Check these statements against the message about VM crashes below, giving for each a yes or no and the deciding words, quoted exactly.
1. The header describes crashes that happen when the number of bound CPUs changed during runtime.
2. The new <2 test is described as something the person who wrote about it understands.
3. Checking FLAG_IS_DEFAULT(ParallelGCThreads) was thought to be the wrong thing to do.

***** GIVEN TEXT *****

RFR: 2178143: VM crashes if the number of bound CPUs changed during runtime

David Holmes david.holmes at oracle.com
Tue Mar 26 21:54:18 PDT 2013


On 27/03/2013 2:06 PM, Yumin Qi wrote:
> David,
>
> On 3/26/2013 7:49 PM, David Holmes wrote:
>> Well now you have confused me. I thought checking
>> FLAG_IS_DEFAULT(ParallelGCThreads) was the right thing to do (the user
>> has not attempted manage the number of GC threads even though they
>> recognize the number of processors may start at 1 and increase later).
>> I do not understand the new <2 test - maybe I really only want 1, if I
>> asked for that why should I get a warning ???

***** LISTED ENTRIES *****

DFT results

Within r²SCAN, the (021) facet of nickel zirconium tungsten nitride NiZr24W7N48 (#8) (NSP calculation) is found to have a surface energy σ of 1.03 J m-2.
The (100) facet of Sr-Bi compound Sr4Bi3 (#220) was studied in PBEsol, where its work function equals 2.92 eV.
MgTi4N5 (Immm) was studied in r²SCAN (remark: 100% if the elements aren't told apart), where its surface area fraction of the dominant form on the equilibrium crystal shape equals 67 %.
The (121) facet of manganese tantalum niobium oxide MnTaNbO6 (#18) was studied in r²SCAN, where its surface energy σ equals 1.12 J m-2.
The (211) surface of Cu2MnSn (Fm-3m) was studied in r²SCAN, where its surface energy σ equals 1.01 J m-2.
the magnesium titanium oxide Mg6TiO8 (#225) was studied in r²SCAN+rVV10, where its ΔEf equals -3.08 eV per atom.
Within r²SCAN+rVV10, Ag2PS3 (#14) is found to have a crystal density of 4.60 g/cm3, an E_compound − E_competing phases of 6 meV per atom and a cohesive energy (E_coh) of 3.44 eV per atom.
Within the study of adsorption in BEEF-vdW (on RPBE's structures), the (10-14) surface of TiVC2 (R-3m) is found to have a standard deviation of the hydrogen adsorption energy over the BEEF-vdW ensemble of 0.10 eV, a BEEF-vdW ensemble standard deviation of the OH adsorption energy of 0.31 eV and a σ_BEEF-vdW(ΔE_ads(H) − ΔE_ads(OH)) of 0.34 eV.
Within r²SCAN+rVV10, Ca2OTe (P4/nmm) is found to have a volume of 22.6 A^3/atom.
the Y-Ni compound Y5Ni2 (#15) was studied in r²SCAN, where its calculated energy gap equals 0.00 eV.
The (102) facet of Sc-Co-Ga compound ScCoGa5 (#123) (NSP calculation) was studied in r²SCAN, where its surface energy σ equals 1.28 J m-2.
InB3O6 (#186) was studied in r²SCAN, where its magnetization M equals 0.00 μB/atom.
Within vdW-DF3-opt2, ZrSnTe4 (Cmc21) (remark: with spin-orbit coupling) is found to have an E_compound − E_competing phases of 41 meV per atom.
Zn2CoTeO6 (R3) was studied in r²SCAN+U, where its magnetization M equals 0.00 μB/atom.
columbite MnNb2O6 was studied in r²SCAN+rVV10, where its ΔEf equals -2.80 eV per atom.
Within r²SCAN+rVV10, Ta24B6Te47S (Pm) (no spin) is found to have a ΔEf of -0.49 eV per atom.
Sb16Te3 (0001) (#166) was studied in r²SCAN+rVV10, where its surface energy σ equals 0.21 J m-2.
the sodium tin sulfide Na4Sn3S8 (#15) was studied in HSE06, where its calculated direct gap Eg^dir equals 2.80 eV and its bandgap calculated with spin–orbit coupling (SOC) equals 2.69 eV.
Measurements on Y2Mo3O12 (tetragonal, P-421m) find a density of 4.79 g/cm³. the yttrium molybdenum oxide Y2Mo3O12 (#32) was studied in r²SCAN, where its crystal density equals 3.86 g/cm3, its E_compound − E_competing phases equals 7 meV per atom and its cohesive energy (E_coh) equals 6.21 eV per atom.
As measured, Bi2Ti4O11 (C2/c) has a volume of 12.20 Å³/atom (diffraction). Within r²SCAN, Bi2Ti4O11 (C2/c) is found to have a volume of 12.3 A^3/atom.
The (310) facet of praseodymium silicide Pr3Si2 (#127) was studied in r²SCAN, where its surface energy σ equals 1.06 J m-2.
the magnesium cadmium telluride MgCd2Te3 (#119) was studied in r²SCAN+rVV10, where its ΔEf equals -0.69 eV per atom.
Within r²SCAN, Na2ZnSiS4 (#82) is found to have a crystal density of 2.53 g/cm3, an E_compound − E_competing phases of 17 meV per atom and a cohesive energy (E_coh) of 3.63 eV per atom.
Within r²SCAN+rVV10, the (310) facet of holmium magnesium telluride Ho2MgTe4 (#227) is found to have a surface energy σ of 0.63 J m-2.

DFT results

SnMg$_{2}$SiO$_{6}$ [R3, No. 146]; PBEsol+D3(BJ) (remark: doubtful: it includes the strain energy of another functional's geometry); ΔH$_{mix}$ relative to MgSiO$_{3}$ (R-3) and MgSnO$_{3}$ (R-3) 27.35 meV per atom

Simulation summary

[r2SCAN] TlNi2S2 in No. 139: plasma frequency ωp = 2.26 eV, r.m.s. Fermi speed = 2.24 ×10⁵ m/s, figure of merit ρ0λ = 24.5 ×10⁻¹⁶ Ω m², min. plasma freq. = 0.94 eV, largest principal plasma frequency = 2.69 eV, figure of merit ρλ along the optimal transport axis = 18.0 ×10⁻¹⁶ Ω m²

*****

— WRITTEN SOLUTION —
1. Yes: "VM crashes if the number of bound CPUs changed during runtime"
2. No: "I do not understand the new <2 test"
3. No: "was the right thing to do"